RC 7: Building Secure Systems


Existing tools to detect side-channel attacks on Intel SGX are grounded on the observation that attacks affect the performance of the victim application. As such, all detection tools monitor the potential victim and raise an alarm if the witnessed performance (in terms of runtime, enclave interruptions, cache misses, etc.) is out of the ordinary.
In this paper, we show that monitoring the performance of enclaves to detect side-channel attacks may not be effective. Our core intuition is that all monitoring tools are geared towards an adversary that interferes with the victim’s execution in order to extract the most number of secret bits (e.g., the entire secret) in one or few runs.
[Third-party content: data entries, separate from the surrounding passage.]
Relaxed structures from a DFT study of these cases:
- MoOCl4 adsorbed on bare WC(0001), ending in W
- the reaction MoOCl4 → MoOCl3* + Cl* on bare WC(0001), ending in W
- the reaction MoOCl4 → MoCl4* + O* on bare WC(0001), ending in W

They can include metastable forms and reference structures, such as a clean host or a free molecule. Learned potentials proposed many of the starting structures, and made any amorphous part.

A slab (C36Cl4MoOW48, net moment 1.3 μB), relaxed in r2SCAN+rVV10 with the first 36 atoms held:
90
Lattice="10.0706 0 0 -5.0353 8.7213 0 0 0 27.5" pbc="T T F"
W 0 0 6
W 5.035 0 6
W 2.518 1.454 6
W 7.553 1.454 6
W 0 2.907 6
W 5.035 2.907 6
W -2.518 4.361 6
W 2.518 4.361 6
W 0 5.814 6
W 5.035 5.814 6
W -2.518 7.268 6
W 2.518 7.268 6
C 1.679 0 7.416
C 6.714 0 7.416
C -0.839 1.454 7.416
C 4.196 1.454 7.416
C 1.679 2.907 7.416
C 6.714 2.907 7.416
C -0.839 4.361 7.416
C 4.196 4.361 7.416
C -3.357 5.814 7.416
C 1.679 5.814 7.416
C -0.839 7.268 7.416
C 4.196 7.268 7.416
W 0 0 8.833
W 5.035 0 8.833
W 2.518 1.454 8.833
W 7.553 1.454 8.833
W 0 2.907 8.833
W 5.035 2.907 8.833
W -2.518 4.361 8.833
W 2.518 4.361 8.833
W 0 5.814 8.833
W 5.035 5.814 8.833
W -2.518 7.268 8.833
W 2.518 7.268 8.833
C 4.198 7.267 10.249
C 6.708 0.002 10.254
C 4.196 1.45 10.255
C -0.839 1.455 10.256
C 1.675 2.906 10.252
C 6.715 2.907 10.256
C -0.838 4.359 10.262
C 4.198 4.362 10.25
C -3.354 5.814 10.258
C 1.677 5.815 10.256
C -0.839 7.271 10.262
C -3.356 8.72 10.262
W -0.001 0 11.663
W 2.518 1.457 11.668
W 7.547 1.453 11.663
W 0 2.907 11.674
W 5.035 2.906 11.658
W 2.522 4.36 11.655
W 7.554 4.357 11.675
W -0.002 5.813 11.674
W 5.04 5.816 11.663
W -2.515 7.268 11.676
W 2.52 7.275 11.66
W -0.004 8.718 11.682
C 1.671 0.017 13.111
C 4.197 1.443 13.107
C 9.223 1.453 13.096
C 1.678 2.917 13.103
C 6.709 2.903 13.1
C -0.841 4.353 13.141
C 4.199 4.368 13.086
C 1.697 5.825 13.058
C 6.719 5.798 13.105
C -0.825 7.264 13.148
C 4.191 7.26 13.094
C 1.657 8.717 13.118
W 7.547 1.433 14.437
W 5.027 2.926 14.43
W 5.06 5.794 14.445
W 5.035 0.035 14.543
W 2.532 1.519 14.451
W 0.006 2.861 14.467
W 7.495 4.347 14.484
W 2.547 4.368 14.454
W 0.06 5.809 14.505
W -2.528 7.256 14.495
W 2.544 7.253 14.458
W 4.964 8.716 14.456
O 1.783 5.806 15.666
Cl 1.603 0.109 16.279
Cl -0.898 4.252 16.376
Mo -1.244 6.769 16.639
Cl 0.092 8.634 17.071
Cl -2.6 6.089 18.413

A slab (C36Cl4MoOW48, net moment 1.7 μB), relaxed in r2SCAN+rVV10 with the first 36 atoms held:
90
Lattice="10.0706 0 0 -5.0353 8.7213 0 0 0 27.5" pbc="T T F"
W 0 0 6
W 5.035 0 6
W 2.518 1.454 6
W 7.553 1.454 6
W 0 2.907 6
W 5.035 2.907 6
W -2.518 4.361 6
W 2.518 4.361 6
W 0 5.814 6
W 5.035 5.814 6
W -2.518 7.268 6
W 2.518 7.268 6
C 1.678 0 7.416
C 6.714 0 7.416
C -0.839 1.454 7.416
C 4.196 1.454 7.416
C 1.678 2.907 7.416
C 6.714 2.907 7.416
C -0.839 4.361 7.416
C 4.196 4.361 7.416
C -3.357 5.814 7.416
C 1.678 5.814 7.416
C -0.839 7.268 7.416
C 4.196 7.268 7.416
W 0 0 8.833
W 5.035 0 8.833
W 2.518 1.454 8.833
W 7.553 1.454 8.833
W 0 2.907 8.833
W 5.035 2.907 8.833
W -2.518 4.361 8.833
W 2.518 4.361 8.833
W 0 5.814 8.833
W 5.035 5.814 8.833
W -2.518 7.268 8.833
W 2.518 7.268 8.833
C 1.675 2.908 10.25
C 4.197 4.363 10.249
C 6.711 0 10.26
C 4.194 1.451 10.253
C 9.23 1.453 10.255
C 6.716 2.906 10.254
C -0.837 4.362 10.263
C -3.351 5.816 10.256
C 1.676 5.817 10.258
C -0.841 7.269 10.265
C 4.198 7.267 10.251
C -3.356 8.717 10.263
W 5.032 0.002 11.678
W 2.509 1.459 11.664
W 7.55 1.451 11.665
W -0.001 2.907 11.667
W 5.032 2.906 11.652
W -2.516 4.358 11.671
W 2.52 4.361 11.655
W -0.004 5.815 11.682
W 5.043 5.814 11.659
W -2.515 7.268 11.687
W 2.524 7.271 11.669
W 5.033 8.717 11.662
C 1.677 0.004 13.133
C 4.166 1.471 13.076
C 9.219 1.45 13.091
C 1.672 2.919 13.097
C 6.712 2.903 13.093
C -0.841 4.352 13.134
C 4.199 4.366 13.081
C -3.342 5.808 13.107
C 1.692 5.821 13.083
C 4.2 7.253 13.094
C 1.688 8.709 13.125
C -0.835 7.27 13.155
W 2.529 1.522 14.449
W 5.031 2.939 14.423
W 5.077 5.797 14.433
W 4.976 8.715 14.444
W 4.991 0.077 14.484
W 7.547 1.461 14.454
W 0.004 2.837 14.451
W 7.499 4.342 14.459
W 2.539 4.354 14.452
W 0.036 5.812 14.532
W 2.575 7.207 14.486
W -2.498 7.257 14.539
O 1.787 5.747 15.689
Cl 1.559 0.095 16.262
Cl -0.857 4.193 16.284
Cl 1.639 8.673 16.381
Mo -0.628 7.381 16.614
Cl -2.06 6.679 18.299

A slab (C36Cl4MoOW48), relaxed in r2SCAN+rVV10 with the first 36 atoms held:
90
Lattice="10.0706 0 0 -5.0353 8.7213 0 0 0 27.5" pbc="T T F"
W 0 0 6
W 5.035 0 6
W 2.518 1.454 6
W 7.553 1.454 6
W 0 2.907 6
W 5.035 2.907 6
W -2.518 4.361 6
W 2.518 4.361 6
W 0 5.814 6
W 5.035 5.814 6
W -2.518 7.268 6
W 2.518 7.268 6
C 1.679 0 7.416
C 6.714 0 7.416
C -0.839 1.454 7.416
C 4.196 1.454 7.416
C 1.679 2.907 7.416
C 6.714 2.907 7.416
C -0.839 4.361 7.416
C 4.196 4.361 7.416
C -3.357 5.814 7.416
C 1.679 5.814 7.416
C -0.839 7.268 7.416
C 4.196 7.268 7.416
W 0 0 8.833
W 5.035 0 8.833
W 2.518 1.454 8.833
W 7.553 1.454 8.833
W 0 2.907 8.833
W 5.035 2.907 8.833
W -2.518 4.361 8.833
W 2.518 4.361 8.833
W 0 5.814 8.833
W 5.035 5.814 8.833
W -2.518 7.268 8.833
W 2.518 7.268 8.833
C 4.2 4.357 10.249
C 1.677 0.002 10.252
C 6.712 -0.001 10.253
C -0.838 1.458 10.258
C 4.197 1.456 10.252
C 1.676 2.908 10.255
C 6.715 2.91 10.26
C -0.839 4.359 10.257
C -3.355 5.813 10.253
C 1.678 5.813 10.251
C -0.84 7.267 10.256
C 4.197 7.268 10.252
W -0.001 0.005 11.665
W 2.52 1.459 11.665
W 7.552 1.454 11.668
W 0.001 2.91 11.679
W 5.044 2.906 11.674
W -2.516 4.36 11.679
W 2.524 4.355 11.66
W -0.001 5.81 11.672
W 5.037 5.812 11.662
W -2.52 7.27 11.663
W 2.516 7.263 11.661
W -0.003 8.72 11.669
C 1.675 0.016 13.078
C -0.82 1.469 13.12
C 4.202 1.465 13.101
C 1.668 2.914 13.104
C 6.725 2.907 13.132
C 4.215 4.337 13.099
C -0.839 4.361 13.124
C 1.684 5.813 13.081
C 6.705 5.823 13.081
C -0.845 7.275 13.126
C 4.197 7.258 13.099
C 1.662 8.697 13.08
W 2.504 1.475 14.438
W 2.535 4.386 14.432
W 5.047 5.804 14.443
W -2.602 7.301 14.444
W 5.039 0.036 14.454
W 7.566 1.392 14.452
W 0.045 2.943 14.543
W 5.013 2.887 14.523
W -2.52 4.432 14.542
W 0.05 5.794 14.455
W 2.535 7.243 14.457
W -5.013 8.69 14.457
Cl -0.865 7.28 16.251
Cl 3.379 8.64 16.403
O -2.441 4.653 16.526
Mo 7.482 2.843 16.604
Cl 5.211 2.642 17.146
Cl -0.228 2.736 17.061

They cannot, however, detect an adversary that leaks smaller portions of the secret—as small as a single bit—at each execution of the victim. In particular, by minimizing the information leaked at each run, the impact of any side-channel attack on the application’s performance is significantly lowered—ensuring that the detection tool does not detect an attack. By repeating the attack multiple times, each time on a different part of the secret, the adversary can recover
the whole secret and remain undetected. Based on this intuition, we adapt known attacks leveraging page-tables and L3 cache to bypass existing detection mechanisms. We show experimentally how an attacker can successfully exfiltrate the secret key used in an
enclave running various cryptographic routines of libgcrypt. Beyond cryptographic libraries, we also show how to compromise the predictions of enclaves running decision-tree routines of OpenCV.
Our evaluation results suggest that performance-based detection tools do not deter side-channel attacks on SGX enclaves and that effective detection mechanisms are yet to be designed.